LEARN ABOUT THE CHALLENGE

It's time to showcase something you've learned this year. Use the engineering design process to brainstorm your educational topic, design your scratch project, code it, test it, refine it, and share it!

Videos

Brainstorm & Design

How will you teach others something new through your Scratch project? You could make a game, a quiz, an illustration, or an explainer ... there are lots of approaches to consider! Check out these ideas below.
Brainstorming Idea
Explainer

An "explainer" is an animation with explanations that grabs the viewers’ attention and dishes out information in a clear way. Sometimes these are hosted by a character - like you could have an animated robot that explains how LEDs work. How would you use an explainer to teach your topic?

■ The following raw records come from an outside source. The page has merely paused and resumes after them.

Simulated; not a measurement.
{"formula": "Sc4CuAl", "space_group": "Cm", "property": "Bader charges", "method": {"name": "r²SCAN, with Bader's analysis of the density", "program": "our DFT code", "known_error": "In our tests on over 100 crystals, our DFT code's and VASP's mean charges of an element differed by 0.01 e in the median, and by about 0.3 e at most, in perchlorates, where our DFT code's match a calculation with all the electrons."}, "notes": ["Sites are numbered by element in the order of the structure's list, and are given only where an element's atoms differ by 0.05 e or more.", "A Bader charge is not an oxidation state: in a salt it's usually smaller, and in an alloy it also counts how the atoms share the space.", "Our own script averages the atoms' charges, and gives any maximum of the density on a bond between two like atoms of a non-metal or metalloid to those atoms.", "Electrons between the atoms, as in an electride, count as an atom's unless the density has a maximum there.", "The remaining notes are on the crystal's structure and ground state.", "r²SCAN can give a metal moments that are too large, or that the real one lacks, and can choose the wrong order."], "caution": "The crystal's structure or ground state is in some doubt; see the notes after the results.", "structure": {"cell": {"a": 11.227, "b": 3.374, "c": 7.976, "beta": 123.27}, "sites": [["Sc", "2a", 0, 0, 0], ["Sc", "2a", 0.1857, 0, 0.7158], ["Sc", "2a", 0.4109, 0, 0.2682], ["Sc", "2a", 0.7261, 0, 0.3936], ["Cu", "2a", 0.7018, 0, 0.0043], ["Al", "2a", 0.4541, 0, 0.673]], "relaxed_in": "r²SCAN", "starting_structure": "a calculated one from the Alexandria database"}, "values": {"mean_charges_e": {"Sc": 0.97, "Cu": -2.25, "Al": -1.65}, "charges_of_unlike_sites_e": {"Sc1": 1.11, "Sc2": 1.23, "Sc3": 0.99, "Sc4": 0.57}, "mean_basin_volumes_Å3": {"Sc": 16.9, "Cu": 28.5, "Al": 30.3}}, "ground_state": {"method": "r²SCAN", "program": "our DFT code", "energy_above_hull_meV_per_atom": 76, "magnetic_order": "ferromagnetic", "kind_of_order_is_decided_in_this_method": false}, "notes_on_the_results": {"notes": ["The remaining notes are on the crystal's structure and ground state.", "The magnetic order is undecided, since the lowest states are too close to rank with confidence."]}, "run_times": {"this_property": ["Our DFT code, r²SCAN single point with Bader charges (6 atoms, 810 k-points, spin-polarised): 53 s on 16 vCPUs (AMD EPYC)."]}}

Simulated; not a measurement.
{"formula": "Ba3Si2As4", "space_group": "C2/c", "property": "Bader charges", "method": {"name": "r²SCAN+rVV10, with Bader's analysis of the density", "program": "our DFT code", "known_error": "In our tests on over 100 crystals, our DFT code's and VASP's mean charges of an element differed by 0.01 e in the median, and by about 0.3 e at most, in perchlorates, where our DFT code's match a calculation with all the electrons."}, "notes": ["Sites are numbered by element in the order of the structure's list, and are given only where an element's atoms differ by 0.05 e or more.", "A Bader charge is not an oxidation state: in a salt it's usually smaller, and in an alloy it also counts how the atoms share the space.", "Our own script averages the atoms' charges, and gives any maximum of the density on a bond between two like atoms of a non-metal or metalloid to those atoms."], "caution": "The crystal's structure or ground state is in some doubt; see the notes after the results.", "values": {"mean_charges_e": {"Ba": 1.35, "Si": 0.85, "As": -1.44}, "charges_of_unlike_sites_e": {"As1": -1.54, "As2": -1.33}, "mean_basin_volumes_Å3": {"Ba": 29.1, "Si": 16.0, "As": 38.1}}, "structure": {"cell": {"a": 9.566, "b": 17.481, "c": 7.718, "beta": 122.58}, "sites": [["Ba", "4e", 0, 0.0565, 0.25], ["Ba", "4e", 0, 0.5659, 0.25], ["Ba", "4e", 0, 0.8097, 0.25], ["Si", "8f", 0.148, 0.3186, 0.3435], ["As", "8f", 0.2394, 0.4276, 0.2545], ["As", "8f", 0.2455, 0.198, 0.2945]], "relaxed_in": "r²SCAN+rVV10", "starting_structure": "a measured one from the Crystallography Open Database"}, "ground_state": {"method": "r²SCAN+rVV10", "program": "our DFT code", "energy_above_hull_meV_per_atom": 0, "magnetic_order": "none"}, "notes_on_the_results": {"notes": ["The remaining notes are on the crystal's structure and ground state.", "At its size, the gap in r²SCAN+rVV10 is typically 20 to 40% too narrow, by our tests, and can be under half the real one."]}, "run_times": {"this_property": ["Our DFT code, r²SCAN+rVV10 single point with Bader charges (18 atoms, 80 k-points): 21 s on 16 vCPUs (AMD EPYC)."]}}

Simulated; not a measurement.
{"formula": "BaAg2Bi2", "space_group": "I4/mmm", "property": "Bader charges", "method": {"name": "r²SCAN+rVV10, with Bader's analysis of the density", "program": "our DFT code", "known_error": "In our tests on over 100 crystals, our DFT code's and VASP's mean charges of an element differed by 0.01 e in the median, and by about 0.3 e at most, in perchlorates, where our DFT code's match a calculation with all the electrons."}, "notes": ["A Bader charge is not an oxidation state: in a salt it's usually smaller, and in an alloy it also counts how the atoms share the space.", "Our own script averages the atoms' charges, and gives any maximum of the density on a bond between two like atoms of a non-metal or metalloid to those atoms.", "Electrons between the atoms, as in an electride, count as an atom's unless the density has a maximum there.", "The values leave out spin–orbit coupling."], "caution": "The crystal's structure or ground state is in some doubt; see the notes after the results.", "values": {"mean_charges_e": {"Ba": 1.31, "Ag": -0.19, "Bi": -0.47}, "mean_basin_volumes_Å3": {"Ba": 29.7, "Ag": 24.2, "Bi": 34.6}}, "structure": {"cell": {"a": 4.842, "c": 12.554}, "sites": [["Ba", "2a", 0, 0, 0], ["Ag", "4d", 0, 0.5, 0.25], ["Bi", "4e", 0, 0, 0.3765]], "relaxed_in": "r²SCAN+rVV10", "starting_structure": "a calculated one from the Alexandria database"}, "ground_state": {"method": "r²SCAN+rVV10", "program": "our DFT code", "energy_above_hull_meV_per_atom": 66, "magnetic_order": "none"}, "notes_on_the_results": {"notes": ["The remaining notes are on the crystal's structure and ground state.", "Another structure of this formula, one from OQMD in space group P4/nmm, lies 47 meV per atom below the crystal."]}, "run_times": {"this_property": ["Our DFT code, r²SCAN+rVV10 single point with Bader charges (5 atoms, 576 k-points): 29 s on 4 vCPUs (Intel Xeon)."]}}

What would your animation look like? 

Brainstorming Idea
Tutorial

Tutorials teach by giving the user a step by step process to do - like the steps to make a paper airplane.  If you teach a topic using this method what would your steps be? Does this work for your project? Why or why not?

 

 

 

Brainstorming Idea
Simulation

Simulations teach through a virtual experience. For example, a flight simulator teaches users how to fly a plane by creating a replica of the controls and cockpit. Would a simulation work for your topic? If so, what would it be and how would it work?

 

 

Brainstorming Idea
Quiz

Quizzes use a question and answer method used to teach or review information. It tells the user how well they understand the topic. Would this be useful in your program? If so, what questions or problems would you use? 

 

 

 

Brainstorming Idea
Educational Game

Games teach subjects through play. Like how Angry Birds teaches users about projectile physics. Will your project be a game? If so, will it have winners or keep score? How will you successfully teach your topic through a game?

 

 

 

Brainstorming Idea
Combination

Many educational apps and programs use a combination of methods. For example, you might have an animation that explains something (explainer) followed by a quiz (drill and practice. What combo methods might work for you? 

 

 

Digital Tools

Let's get coding! Head over to Scratch and dive in.
Imagine, Program, Share

Scratch is a free programming language and online community supported by the Scratch Foundation. With Scratch, you can program your own interactive stories, games and animations using block code.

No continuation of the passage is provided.